Last week Boggs asked for a legal opinion from county prosecuting attorney Brigham Anderson on whether Collins is defined as classified or unclassified. Unclassified serves at will, at the discretion of the commission. When Porter had the No. 2 job, he was classified.
The Ohio Revised Code states classified personnel cannot run for office in a partisan race.
“The Ohio Revised Code makes it very clear I am unclassified,” Collins said.
He then went downstairs to Anderson’s first floor courthouse office to see if the opinion was ready.
Collins returned with Anderson who stated the ORC allows for a county the size of Lawrence to have two administrators at the DJFS with both positions as unclassified.
However, the opinion did not address whether the leave was legal or if it should be granted by Porter or the commission.

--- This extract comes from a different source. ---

RbPSe3 (P3121, 100 K) was studied experimentally, and its unit cell equals a = 7.298 Å, c = 19.002 Å, 29.22 Å³ per atom. Ho3Rh2In4 (P-6, powder) was studied experimentally, and its unit cell equals a = 7.805 Å, c = 3.736 Å. V (Im-3m) was studied experimentally, and its unit cell equals a = 3.027 Å, 13.86 Å³ per atom. As measured, H3C2O (P21/c, 180 K) is found to have a unit cell of 8.96 Å³ per atom. PrNi5 (P6/mmm) was studied experimentally, and its unit cell equals c = 3.976 Å. Dy2Be2GeO7 (P-421m) was studied experimentally, and its unit cell equals a = 7.428 Å, c = 4.809 Å, 11.06 Å³ per atom. H13C4SN3O3 (P21/c, 150 K) was studied experimentally, and its unit cell equals 8.67 Å³ per atom. C10H8CdCl2N2 (C2/c, 293 K) was studied experimentally, and its unit cell equals 11.91 Å³ per atom. ZnIn2S4 (R3m) was studied experimentally, and its unit cell equals a = 3.87 Å, c = 74.15 Å, 22.90 Å³ per atom. LiCuSbO4 (Cmc21, powder, orthorhombic edge-sharing CuO6 chain structure) was studied experimentally, and its unit cell equals a = 5.743 Å, b = 10.869 Å, c = 9.73 Å. As measured, Nd4Se3O4 (Amm2) is found to have a unit cell of c = 12.825 Å. As measured, RbAg2SbS4 (P3221) is found to have a unit cell of a = 6.63 Å, c = 16.7 Å. As measured, NiH23C6SN3O7 (P-1, 293 K) is found to have a unit cell of 8.39 Å³ per atom. Ni10SnP3 (P-3m1) was studied experimentally, and its unit cell equals a = 7.674 Å, c = 9.621 Å, 11.68 Å³ per atom. As measured, NiRu (P63/mmc) is found to have a unit cell of a = 2.607 Å, c = 4.197 Å. V2Fe2PbO8F2 (C2/m) was studied experimentally, and its unit cell equals 13.29 Å³ per atom. EuBRh3 (Pm-3m) was studied experimentally, and its unit cell equals a = 4.188 Å, 14.69 Å³ per atom. Al9Ir2 (P21/c) was studied experimentally, and its unit cell equals a = 6.378 Å. As measured, CH3NH3Pb0.39Sn0.61I3 (I4cm, tetragonal perovskite) is found to have a unit cell of a = 8.82 Å, c = 12.64 Å. EuTiO3 (Pm-3m, powder, 295 K) was studied experimentally, and its unit cell equals a = 3.908 Å. SbO2 (C2/c) was studied experimentally, and its unit cell equals a = 12.057 Å, b = 4.835 Å, c = 5.384 Å. As measured, YbPt3 (Pm-3m) is found to have a unit cell of a = 4.055 Å, 16.67 Å³ per atom. EuFe2(As0.71P0.29)2 (I4/mmm, tetragonal ThCr2Si2-type) was studied experimentally, and its unit cell equals c = 11.883 Å. GeBi2Te4 (R-3m, powder) was studied experimentally, and its unit cell equals a = 4.328 Å, c = 41.358 Å. As measured, Na2SrV3O9 (P21/c) is found to have a unit cell of 13.54 Å³ per atom. As measured, AgC6O3N3H4 (P-1, 153 K) is found to have a unit cell of 10.12 Å³ per atom. NO (P21/c) was studied experimentally, and its unit cell equals b = 3.96 Å. As measured, Li2CaSi (Pmmn, 295 K) is found to have a unit cell of a = 5.75 Å, b = 4.624 Å, c = 6.343 Å. As measured, BaFe2As1.26P0.74 (I4/mmm, 10 K) is found to have a unit cell of c = 12.724 Å. C3H9O2N2Cl (P21, 293 K) was studied experimentally, and its unit cell equals 9.47 Å³ per atom. As measured, C14H18CoN2O5 (P1, 160 K) is found to have a unit cell of 11.27 Å³ per atom. La0.99Sr0.01GaO3 (Pnma) was studied experimentally, and its unit cell equals b = 7.771 Å.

“It should be my decision,” Porter said. “I feel it was a done deal before. He should not be given the leave of absence.”
Then Pratt reiterated the leave would be in the best interest of the DJFS.
“You have the right to run for political office,” he said. “He has the right to run. He is not taking pay. I don’t have a problem.”
Boggs then said he had no personal problem with Collins.
“The personal issue is with taking off and leaving a void to campaign,” he said. “Two others had asked for a leave of absence and were denied. We didn’t override it. I’m sticking with the director. You can’t do that. You can’t. You can’t.”
Collins said he and Porter had agreed his leaving would not disrupt the daily working of the DJFS.
“Can we make it without him?,” Porter said. “Yes.”
Next Pratt made a motion to grant the leave.
For the next few minutes Hayes kept repeating, “as long as it’s legal,” then adding “This is just stupid [expletive].”
At which point he seconded the motion, which passed 2 to 1, with Boggs voting, “No.”
The leave will start on Jan. 18 through March 18, three days after the primary, where Boggs and Collins will also face former Ironton Mayor Rich Blankenship.